On Wed, 23 Nov 2011, Christian Grunfeld wrote:

Greylists do great job stoping robots but there are spammers with well configured MTAs who tries and tries and tries and bypass greylists.

Since the frequency of users checking quarantine has also been mentioned:

We've been running spamassassin for about 5 years (we used plain DNSBL before and lately some people were complaining about FPs), with quarantine in a daily global folder for all the institute (not per user), with a crontab which sends to each user a list ("spam report") of apparent originator and subject of the quarantined potential spam.

A few users did check this daily report, and very rarely (once per month ?) asked to release an odd FP. Other users (like me) felt the number of information messages was excessive, I had a further personal filter which scanned the spam report (which is anyhow archived for 7 weeks, but I almost never check), counted the number of occurrences of the same subject (high = potential spam, single = maybe FP) and told me of suspicious FPs. They were so few I usually did not check the report or the condensed report, but only checked the quarantine in the rare cases I did not receive a reply I was expecting.

On the contrary the spam still passing through spamassassin was becoming more and more (our fault, we do not update the server very often) for all our users.

Since about 6 months we implemented greylists, with an initial whitelist of several academic domain MXs which are our regular correspondent, and that cut the amount of spam severely and very satisfactorily.

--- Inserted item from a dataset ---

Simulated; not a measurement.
{"formula": "Sr2MgPt3Zn4", "space_group": "P-4m2", "property": "Bader charges", "method": {"name": "r²SCAN, with Bader's analysis of the density", "program": "our DFT code", "known_error": "In our tests on over 100 crystals, our DFT code's and VASP's mean charges of an element differed by 0.01 e in the median, and by about 0.3 e at most, in perchlorates, where our DFT code's match a calculation with all the electrons."}, "notes": ["Sites are numbered by element in the order of the structure's list, and are given only where an element's atoms differ by 0.05 e or more.", "A Bader charge is not an oxidation state: in a salt it's usually smaller, and in an alloy it also counts how the atoms share the space.", "Our own script averages the atoms' charges, and gives any maximum of the density on a bond between two like atoms of a non-metal or metalloid to those atoms.", "Electrons between the atoms, as in an electride, count as an atom's unless the density has a maximum there.", "The values leave out spin–orbit coupling."], "structure": {"cell": {"a": 4.208, "c": 11.319}, "sites": [["Sr", "2g", 0, 0.5, 0.2636], ["Mg", "1a", 0, 0, 0], ["Pt", "1b", 0.5, 0.5, 0], ["Pt", "2g", 0, 0.5, 0.6318], ["Zn", "1c", 0.5, 0.5, 0.5], ["Zn", "1d", 0, 0, 0.5], ["Zn", "2g", 0, 0.5, 0.8569]], "relaxed_in": "r²SCAN", "starting_structure": "a calculated one from the Alexandria database"}, "values": {"mean_charges_e": {"Sr": 1.4, "Mg": 1.48, "Pt": -1.45, "Zn": 0.02}, "charges_of_unlike_sites_e": {"Pt1": -1.67, "Pt2": -1.35, "Zn1": 0.36, "Zn2": 0.37, "Zn3": -0.33}, "mean_basin_volumes_Å3": {"Sr": 18.3, "Mg": 7.2, "Pt": 29.0, "Zn": 17.4}}, "ground_state": {"method": "r²SCAN", "program": "our DFT code", "energy_above_hull_meV_per_atom": 49, "magnetic_order": "none"}, "run_times": {"this_property": ["Our DFT code, r²SCAN single point with Bader charges (10 atoms, 432 k-points): 41 s on 4 vCPUs (AMD EPYC)."]}}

We still run spamassassin downstream of the greylisting, and the information in the reports is now reduced to manageable size (but I've taken the habit of not checking it), and the surviving spam is almost nil.

We run a crontab which reports (to me) the origin and destination of messages which are autowhitelisted by the greylist after more than 30 min.

I scan those reports, and pick up the odd academic domain which requires to be permanently whitelisted (I wait until I have a dozen of those to tell the system manager to actually whitelist them). I notice that the majority of the cases which pass through graylist after such a long delay are (but for a few mail exploders) spammers, of the sort of bank or credit card phishing I guess.